[Text excerpt]

Reputation: 1367
How can I concat a Series of shape (4,) to a df of shape (1,4) and obtain a df of shape (2,4) without converting the Series to a df first? I am trying to insert a Series as the top row of a df.
For example:
import pandas as pd
mydict1 = [{'a': 1, 'b': 2, 'c': 3, 'd': 4}]
mydict2 = [{'a': 5, 'b': 6, 'c': 7, 'd': 8}]
# 1x4 dataframes
df1 = pd.DataFrame(mydict1)
df2 = pd.DataFrame(mydict2)
# series1.shape: (4,)
series1 = df1.iloc[0]
# df3.shape: (1,4)
df3 = df1.iloc[[0]]
# 5x5 df. With a new row and column representing the indexes of each. If anything, I'd expect a 4x4 df here, not a 5x5.
dfDfSeriesAxis0 = pd.concat([df2, df1.iloc[0]], axis=0)
# 5x5 df. I would think this is different from the above method with axis=0, but it appears to be identical
dfDfSeriesAxis1 = pd.concat([df2, df1.iloc[0]], axis=1)
# 5x5 df
dfSeriesDfAxis0 = pd.concat([df1.iloc[0], df2])
# 5x5 df
dfSeriesDfAxis1 = pd.concat([df1.iloc[0], df2], axis=1)
# This achieves the result I want (2x4 df) but must convert to a df before concat.
dfDf1Df2Axis0 = pd.concat([df1.iloc[[0]], df2])
# Concats to a 2x4 df, but in the wrong order
dfDf2Df1Axis0 = pd.concat([df2,df1.iloc[[0]]])
# Concats along incorrect axis and I end up with a 1x8 df
dfDf1Df2Axis1 = pd.concat([df1.iloc[[0]], df2], axis=1)
# Appends along correct axis and I end up with a 2x4 df. Why does appending work as expected but concat does not?
dfAppendSeries = df1.append(df2.iloc[-1])
# Appends along correct axis and I end up with a 2x4 df
dfAppendDf = df1.append(df2)
It appears iloc[0] returns a Series while iloc[[0]] returns a dataframe. Furthermore iloc[0:1] appears to return the same dataframe that iloc[[0]] returns.
My main source of confusion is why dfAppendSeries = df1.append(df2.iloc[-1])
results in the expected 2x4 df, whereas dfDfSeriesAxis0 = pd.concat([df2, df1.iloc[0]], axis=0)
results in a 5x5 df. I really can't image how the resulting df from dfDfSeriesAxis0 = pd.concat([df2, df1.iloc[0]], axis=0)
would be useful under any circumstance.
Is there a way to make the returned object from df1.iloc[0]
compatible to concat with df2
without making it a dataframe itself? In that I mean making it the appropriate shape to concat with a (1,4) df to result in a df of shape (2,4)? I tried transposing series1, but this appears to have no affect on the shape.
Although not explicitly stated in this context, according to the docs I would expect to be able to do this:
Returns
object, type of objs
When concatenating all Series along the index (axis=0), a Series is returned. When objs contains at least one DataFrame, a DataFrame is returned. When concatenating along the columns (axis=1), a DataFrame is returned.

[/Text excerpt]

_Task details_
Check the forum post on concatenating a Series to a df and decide whether each statement agrees with it: (a) The poster wants to insert a Series as the bottom row of a df. (b) Transposing series1 appears to have left its shape the same. (c) According to the quoted docs, concatenating all Series along the index gives a DataFrame. Reply yes or no for each, and quote the words that decide it.

[Exercise data]

DFT results

Crystal & Symmetry & Case & measured & Theory & Remark & Result \\
\hline
MgIr2Ga & P4/mmm & -0.75% (100) biaxial strain & - & r2SCAN+rVV10 & - & near-Fermi-level density of states (DOS, window half-width ≈ 0.2 eV) 0.244 states/eV per atom; Fermi velocity averaged over the Fermi surface 9.730 10⁵ m/s; strain energy 2.076 meV per atom; avg. in-plane stress (+ = tension) -3.183 GPa \\
W6GeSi2 & P-62m & - & - & TM & - & enthalpy of formation 0.00 eV per atom \\
2H-CuAlO2 & - & - & - & DD-RSH-CAM & - & calculated E_g^dir 5.076 eV \\
In3GaAl3P7 & R3m & - & - & GGA-PBEsol & - & atomic volume 22.4 Å3/atom \\
Tl3In2Cl2Br3 & Cm & +2.4% biaxial strain in the (001) plane, other dimensions held & - & RS-DDH & - & calculated E_g^dir 3.385 eV \\
Ca2HgGe & I4/mmm & - & - & r2SCANh & doubtful & atomic volume 25.3 Å3/atom \\
Mg2Y2HgAu3 & I4mm & - & - & TM & - & near-Fermi-level density of states (DOS, window half-width ≈ 0.2 eV) 0.546 states/eV per atom \\
Rb2CaThTe4 & P2/m & - & - & MACE-MPA-0 (machine-learned potential) & - & G_H 14.35 GPa; E_VRH 36.01 GPa; ν_H 0.254; isotropic aggregate V_P 2.979 km/s; shear sound speed (polycrystalline) 1.710 km/s; Debye temperature from elastic constants 164.9 K \\
Zr2Ti3MoC6 & P4/mmm & - & - & r2SCAN+SOC & - & enthalpy of formation -0.80 eV per atom \\
IrPd7 & Fm-3m & - & - & optB86b-vdW & - & atomic volume 14.8 Å3/atom \\
ScGaAlN3 & Imm2 & - & - & r²SCAN & - & hole effective mass m_h* harmonically averaged over directions 0.517 m_e \\
ordered W0.25Mo0.75C & Pmm2 & - & - & r²SCAN & - & room-temperature resistivity 9.5 uOhm cm \\
ordered HgS0.2Te0.8 & Imm2 & - & - & GGA-PBEsol & - & calculated band gap 0.00 eV \\
RbScS2 & P63/mmc & - & - & PET-OMAD-S+D3(BJ) (machine-learned potential) & - & κ_l,avg (300 K) 5.172 W/m·K; lattice thermal conductivity perpendicular to the c axis at 300 K 5.945 W/m·K; c-axis component of the lattice thermal conductivity tensor at 300 K 3.625 W/m·K; κ_l,avg (300 K, no isotope scattering) 5.208 W/m·K \\
ordered LaRuSi0.75Ge0.25 & I4mm & at 1.5 GPa & - & rev-vdW-DF2 & - & calculated band gap 0.00 eV \\
Cs3AuBr2 & I4/mmm & same cell size and shape as Cs3AuI2 & - & WC & - & calculated E_g^dir 2.994 eV \\
ordered LiGe2Sb2.5As0.5 & Cm & - & - & r2SCAN+SOC & - & atomic volume 28.2 Å3/atom \\
ZnPbF6 & R-3 & - & - & r²SCAN & - & lowest zone-center optical phonon frequency (negative if imaginary) 118.6 cm^-1 \\
ordered AlAs0.75Sb0.25 & P-4m2 & - & - & PET-OMAD-S (machine-learned potential) & - & compression modulus 61 GPa \\
LiIrS2 & P-3m1 & - & - & GGA-PBEsol & - & elastic stiffness constant C13 38.67 GPa; elastic stiffness constant C33 88.84 GPa; elastic stiffness constant C44 31.19 GPa; ν_H 0.262; isotropic aggregate V_P 4.459 km/s; shear sound speed (polycrystalline) 2.532 km/s \\
Pb2HfSe4 & I4/mmm & - & - & r²SCAN & - & lowest zone-center optical phonon frequency (negative if imaginary) -79.70 cm^-1 \\
Cr3N2 & R-3m & - & - & HSE & - & atomic volume 8.5 Å3/atom \\
PtPd2In & P4/mmm & - & - & WC & - & atomic volume 16.0 Å3/atom \\
cubic BaSnO3 & Pm-3m & - & volume = 13.87 Å³/atom (diffraction) & TPSS & - & atomic volume 14.4 Å3/atom \\
Ga6AlAsSb6 & Imm2 & under uniaxial strain of +1% in the [100] direction & - & PET-OMAD-S (machine-learned potential) & - & lowest zone-center optical phonon frequency (negative if imaginary) 36.83 cm^-1 \\
Fe2Ni2In & R-3m & - & - & GGA-PBEsol & without LO-TO splitting & top zone-centre optical mode 245 cm^-1 \\
CoBi & P63/mmc & - & - & LDA & - & Debye temperature from elastic constants 293.0 K \\
ordered InP0.5As0.25Sb0.25 & P3m1 & at 4 GPa & - & GGA-PBEsol & - & atomic volume 26.6 Å3/atom \\
Zr2NbAu & P4/mmm & - & - & WC & doubtful & Fermi velocity averaged over the Fermi surface 3.628 10⁵ m/s \\
ScPt2Zn3 & P6/mmm & +1% biaxial strain in the (0001) plane & - & HSE & - & near-Fermi-level density of states (DOS, window half-width ≈ 0.2 eV) 0.494 states/eV per atom; strain energy 1.880 meV per atom; avg. in-plane stress (+ = tension) 1.901 GPa \\
Br & P21/c & - & Br (Cmce): volume = 32.25 Å³/atom (80 K, diffraction) & rVV10 & - & atomic volume 31.4 Å3/atom \\
BSi2As & I-42d & at 4.5 GPa & - & HSE & - & lowest zone-center optical phonon frequency (negative if imaginary) 154.7 cm^-1 \\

[/Exercise data]

_Task solution_
(a) No: "I am trying to insert a Series as the top row of a df."
(b) Yes: "I tried transposing series1, but this appears to have no affect on the shape."
(c) No: "When concatenating all Series along the index (axis=0), a Series is returned."